At 11:07 Moody clearly has the lower, more comfortable position with the straighter back. It is at this point that the left side of the All Black scrum begins to play as an independent ‘pod’ – a nuance which might well have been practised on the single man sled advocated by Carl Hoeft. The angle changes, and Moody,
Dixon and the left lock Sam Whitelock all step out in order to be able to drive in at an angle – this is most evident in the snapshot at 11:10. There is a big gap between the backsides of the two All Black locks created by the change of angle over the left side.
When Moody’s set-up is inferior, the engagement is much worse and the outcome is a scrum disaster!
Here it is Francis who gets the better hit and extends through into the more comfortable low position at 31:03. The silhouette of Moody’s head is visible with his chin pushed down on his chest in the centre of the scrum. When the pressure comes on, his head is naturally pushed out to the side at 31:06 – which Kees Meeuws describes as one of the loose-head’s weakest positions in his module:
Francis has effectively split the All Blacks loose-head and hooker and promptly drives straight through the gap. This time it is Elliott Dixon who comes up off the side of the scrum before his opposite number, illustrating the lack of cohesion in the New Zealand set-piece.

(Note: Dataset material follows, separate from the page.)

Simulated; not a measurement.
{"formula": "Sr3Ga2O6", "space_group": "I4/mmm", "property": "point defect", "of": {"defect": "Sr on Ga's site"}, "method": {"name": "r²SCAN supercell at one k-point, searched from several starting structures in PBEsol, corrected for its size, and set against HSE06's band edges", "program": "VASP 6.6.1, with our DFT code for the band edges and the permittivity, and pydefect 0.10.1 for the correction", "known_error": "This sort of defect wasn't checked systematically, but donors' levels deeper than 0.1 eV were 0.4 eV from measured ones on average, and anion vacancies' 0.6 eV, and localised holes were up to 0.8 eV too deep; formation energies were 0.5 eV off for Schottky and Frenkel pairs, nearly all in halides, and a like calculation of neutral oxygen vacancies was 0.8 eV off."}, "notes": ["Charges from +1 to −1 were calculated, in a supercell of 99 atoms whose images lie 11.6 Å apart. There, at one mean-value k-point, away from Γ, VASP relaxed ten defect structures with PBEsol, and then, with r²SCAN, the best at each charge that the defect held. A relaxation stops, often at its first step in the second functional, once it is predicted to gain under 4 meV more in the first or 8 meV in the second, and that gain is counted. One that runs out of steps may have up to 50 meV left. The size correction (after Kumagai and Oba) uses a static permittivity of 11.2 to 17.3 by axis.", "O₂ is taken as no richer than at 1000 K and 1 bar, and all else is at 0 K.", "The remaining notes are on the crystal's structure and ground state.", "The gap in r²SCAN is typically 20 to 30% too narrow, by our tests."], "caution": "Some of these results are doubtful; see the notes after them.", "values": {"host_band_gap_eV": 2.85, "stable_charges": [1, 0, -1], "transition_levels": [{"charges": "+1/0", "above_valence_band_eV": null, "below_conduction_band_eV": null}, {"charges": "0/-1", "above_valence_band_eV": 0.94, "below_conduction_band_eV": 1.91, "kind": "hole localised at the defect"}], "formation_energy_with_fermi_level_at_valence_band_top_eV": {"+1": 2.03, "0": 2.66, "-1": 3.6}, "formation_energy_with_fermi_level_in_mid_gap_eV": 2.17, "growth_for_these_energies": {"favours_the_defect": "most", "chemical_potentials_from_elements_at_0_K_eV": {"Sr": -4.85, "Ga": -4.08}, "in_equilibrium_with": ["the phases into which the crystal would decompose, in its place", "O₂ gas at 1000 K and 1 bar", "solid Sr₄Ga₂O₇ (structure by analogy)", "solid Sr₂Ga₂O₅ from the Materials Project"]}, "opposite_growth": {"chemical_potentials_from_elements_at_0_K_eV": {"Sr": -2.17, "Ga": -0.06}, "in_equilibrium_with": ["the phases into which the crystal would decompose, in its place", "solid Sr₄Ga₂O₇ (structure by analogy)", "solid Sr₂Ga₂O₅ from the Materials Project", "solid SrGa₄ from the Materials Project"], "adds_to_formation_energy_eV": 1.34}, "unpaired_electrons": {"+1": 0, "0": 1, "-1": 0}, "capture_of_a_carrier": {"charge_before": 0, "captures": "electron", "zero_phonon_line_eV": 1.91, "relaxation_energy_eV": 1.21, "mean_phonon_energy_meV": 51, "huang_rhys_factor": 23.8, "classical_barrier_to_nonradiative_capture_eV": 0.1, "emission_peak_if_radiative_eV": 0.69, "emission_width_at_300_K_eV": 0.67}}, "structure": {"cell": {"a": 3.851, "c": 20.169}, "sites": [["Sr", "2a", 0, 0, 0], ["Sr", "4e", 0, 0, 0.1816], ["Ga", "4e", 0, 0, 0.3962], ["O", "4e", 0, 0, 0.3037], ["O", "8g", 0, 0.5, 0.0845]], "relaxed_in": "r²SCAN", "starting_structure": "a calculated one from the Open Quantum Materials Database"}, "ground_state": {"method": "r²SCAN", "program": "our DFT code", "energy_above_hull_meV_per_atom": 16, "magnetic_order": "none"}, "notes_on_the_results": {"notes": ["Aligned by the mean electrostatic potential, HSE06's valence-band top lies 0.83 eV below r²SCAN's, and its conduction-band bottom 0.26 eV above r²SCAN's, whose gap is 1.75 eV with the supercell's settings. Unless it is said below, a deep level stays put while those edges move, so its depth changes by that edge's shift.", "The level (+1/0) isn't settled, since if the localised hole comes out too deep, it comes out too near the valence band. The crossing (+1/−1) doesn't depend on that, and lies 0.79 eV above the valence-band top. At the level (0/−1) the hole is localised on a pair of O that were 2.66 Å apart. Its energy is taken from the orbital that it empties, in the distorted cell with that orbital filled, since r²SCAN would spread it out, and moves with the valence-band top from r²SCAN to HSE06.", "At a charge of −1, it has 5 O at 2.27 Å, where Ga had 5 O at 1.87 to 1.96 Å, and lies 0.3 Å off the site. At a charge of +1, it has 5 O at 2.26 to 2.41 Å, where Ga had 5 O at 1.87 to 1.96 Å, and lies 0.5 Å off the site, and one O atom has moved 2.4 Å off its site, and two O have formed a bond of 1.50 Å. At a charge of 0 the defect has the localised hole. It is shared by two O, which close from 2.66 to 2.45 Å and hold 51% and 22% of its orbital. Farther out, one O at 2.63 Å moves most, by 0.24 Å.", "These energies put the crystal 16 meV per atom above its competing phases of other formulas, which is within the functional's error, so it is taken as level with them, which narrows the chemical potentials' range or fixes them.", "At a charge of 0 the defect can capture an electron from the conduction-band bottom, which frees 1.91 eV. The atoms then move, by 3.0 amu^½ Å in mass-weighted distance, and give 1.21 eV to phonons, so the emission peaks at 0.69 eV. Of that relaxation, 0.35 eV is the correction for the cell's size, mostly for the ions' polarisation beyond it. The motion and its forces are only those within the cell. By the forces that set off that motion, the phonons' mean energy is 51 meV, and so the Huang–Rhys factor is 24. That makes the band 0.59 eV wide at half its height in the cold, and 0.67 eV at 300 K. The two states' parabolas cross 0.10 eV up, which is the classical barrier to capture without light. Any error in HSE06's gap passes into these energies. Stiff modes rule the phonons' mean energy, so the Huang–Rhys factor is a lower bound. In our tests in GaN, this method's emission peaks were 0.15 to 0.9 eV too low.", "By this method a hole also traps itself in the perfect crystal, by perhaps 0.24 eV, so no more than the rest of its depth binds it to the defect.", "These numbers aren't settled, and are only for information. Counted from the valence-band top, the runs put the level (+1/0) at 0.63 eV.", "The charge 0 is stable by only 0.16 eV, which is within this method's error, so it may not be stable at all. This Sr has no valence electron left to give once the defect's charge is −1, so at +1 the further holes are on the host's atoms. Only the nearest neighbours are listed, so longer bonds may be left out. HSE06 often makes so wide a gap too narrow, by a few tenths of an eV or, in the widest, by over 2 eV, so levels may lie further from one edge or both than is given, and one just inside the true gap may be missed. The edges' error also passes into the formation energies of charged states, and of those with a shallow or localised carrier."]}, "run_times": {"this_property": ["Our DFT code, r²SCAN single point (11 atoms, 72 k-points): 7 s on 4 vCPUs (AMD EPYC).", "Our DFT code, HSE06 single point with band energies (11 atoms, 72 k-points, bands at 1 k-point): 27 s on 16 vCPUs (AMD EPYC).", "Our DFT code, r²SCAN single point with band energies (11 atoms, 144 k-points, bands at 4 k-points): 6 s on 4 vCPUs (AMD EPYC).", "Our DFT code, r²SCAN DFPT Γ-point phonons, permittivity and Born charges with their ground state (11 atoms, 100 k-points, further k-points of its own for the field's response): 22 s on 16 vCPUs (AMD EPYC).", "pydefect, finite-size charge corrections, 14 runs: 2 to 3 s each on 4 vCPUs (Intel Xeon), summing to 30 s.", "Its runs, timed or not, include those on the perfect crystal, and any on an element, but not those behind its hull of competing phases."]}}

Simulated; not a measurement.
{"formula": "EuZnSi", "space_group": "P6_3/mmc", "property": "relaxed structure and formation energy", "method": {"name": "r²SCAN", "program": "dft", "known_error": "On alloys and other crystals with few anions or none in our tests, it missed measured formation enthalpies by 0.05 eV per atom and volumes by 1.5% on average. Its competing phases and elements may have used one too. Put on one zero, their energies agreed within 0.13 meV per atom in nine of ten, but about one magnetic run in fifty ended in another state."}, "notes": ["A learned potential took the relaxation's first steps, and DFT finished it. No distortion of lower symmetry was looked for, except any that an order of spins or orbitals brings, so the crystal may be unstable against one.", "The hull is built from a list of measured and predicted phases of these elements, in the same method. Most of those were relaxed by a learned potential and then loosely by DFT, which in a few left the potential's cell as it was.", "The states at the Fermi level are averaged over about 0.1 eV.", "r²SCAN puts Eu's filled 4f levels too high, which narrows the gap of a compound of divalent Eu or closes it, and its volume can be 5% too small.", "r²SCAN can choose the wrong magnetic order in a metal."], "structure": {"cell": {"a": 4.208, "c": 8.608}, "sites": [["Eu", "2a", 0, 0, 0], ["Zn", "2c", "1/3", "2/3", 0.25], ["Si", "2d", "1/3", "2/3", 0.75]], "relaxed_in": "r²SCAN", "before_relaxation": {"source": "a measured one from the Crystallography Open Database", "space_group": "P6_3/mmc", "cell": {"a": 4.302, "c": 8.616}, "sites": [["Eu", "2a", 0, 0, 0], ["Zn", "2c", "1/3", "2/3", 0.25], ["Si", "2d", "1/3", "2/3", 0.75]]}}, "values": {"formation_energy_eV_per_atom": -0.58, "energy_above_hull_meV_per_atom": 0, "cohesive_energy_eV_per_atom": 3.35, "band_gap_eV": 0.0, "states_at_fermi_level_per_eV_per_atom": 0.65, "unenhanced_sommerfeld_coefficient_mJ_per_K2_per_mol_of_atoms": 1.52, "density_g_per_cm3": 6.17, "volume_Å3_per_atom": 22.0, "magnetic_order": "ferromagnetic", "kind_of_order_is_decided_in_this_method": true, "net_moment_μB_per_formula_unit": 7.03, "dimensions_of_bonding": 3, "is_polar": false, "nearest_neighbours_Å": {"Zn–Si": 2.43, "Eu–Zn": 3.25}, "neighbours": {"Eu": "6 Zn at 3.25 Å and 6 Si at 3.25 Å", "Zn": "3 Si at 2.43 Å and 6 Eu at 3.25 Å", "Si": "3 Zn at 2.43 Å and 6 Eu at 3.25 Å"}, "lowest_mixture_of_other_formulas": [{"formula": "Eu3Zn4Si4", "space_group": "Immm", "share_of_atoms": 0.407, "formation_energy_eV_per_atom": -0.521, "structure_is_by_analogy": true}, {"formula": "EuSi", "space_group": "Cmcm", "share_of_atoms": 0.37, "formation_energy_eV_per_atom": -0.677, "structure_is_from": "the Materials Project"}, {"formula": "EuZn5", "space_group": "P6/mmm", "share_of_atoms": 0.222, "formation_energy_eV_per_atom": -0.29, "structure_is_from": "the Materials Project"}], "energy_above_that_mixture_meV_per_atom": -53}, "measured": ["Measured at an unlisted temperature: a = 4.302 Å and c = 8.616 Å (Merlo et al., Journal of the Less-Common Metals 171, 329, 1991; COD 1527808). The relaxed volume is 4.4% smaller.", "Measured: volume 23.02 Å³/atom (diffraction)."], "notes_on_the_results": {"notes": ["The formation energy is relative to distorted bcc Eu (antiferromagnetic in r²SCAN), hcp Zn and diamond Si.", "Learned potentials relaxed some other structures of this formula and put them higher, and DFT didn't calculate them, so one may still be lower. The nearest are in space groups P-6m2 and Pnma, and are estimated to lie about 20 and 40 meV per atom higher.", "The relaxed crystal is itself among the listed phases, one from the Materials Project, and the Materials Project or the COD lists a sample in its space group."]}, "run_times": {"relaxation_and_ground_state": ["r²SCAN single point, 7 runs (spin-polarised): from 5 s (6 atoms, 108 k-points) to 29 s (6 atoms, 864 k-points) on 4 vCPUs, summing to 2.0 min.", "r²SCAN single point, 8 runs (spin-polarised): from 8 s (12 atoms, 250 k-points, light settings) to 24 s (24 atoms, 180 k-points, light settings) on 16 vCPUs (AMD EPYC), summing to 2.1 min.", "r²SCAN relaxation, 3 runs (spin-polarised, 5 steps): from 6 s (6 atoms, 405 k-points) to 23 s (12 atoms, 432 k-points) on 16 vCPUs (AMD EPYC), summing to 46 s.", "r²SCAN single point with band energies (6 atoms, 864 k-points, bands at 158 k-points, spin-polarised): 13 s on 16 vCPUs (AMD EPYC).", "Together these used 57 vCPU-minutes."]}}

Joe Moody got it right far more than he got it wrong in the match as a whole, and the following scrum was right at the top of his highlight reel:
The keys are the same – accurate set-up and the more comfortable low position at 20:03, the head movement into the sternum at 20:06, the left side shift by Moody, Whitelock and the loose-head flanker Sam Cane with ‘spines in line’ at 20:07; the cumulative pressure of the ‘right side straight’ and ‘left side inwards’ angles forcing Tomas Francis up and out through the roof of the scrum by its end:
Outcomes like this are no accident. They are the result of accurate repetitions on the one-man sled, in preparation for the engagement and for the correct processes in contact. Only perfect practice makes perfect on the field, as Bob Dwyer once said. Nowhere is this more true than in the dark world of the set-piece scrummage.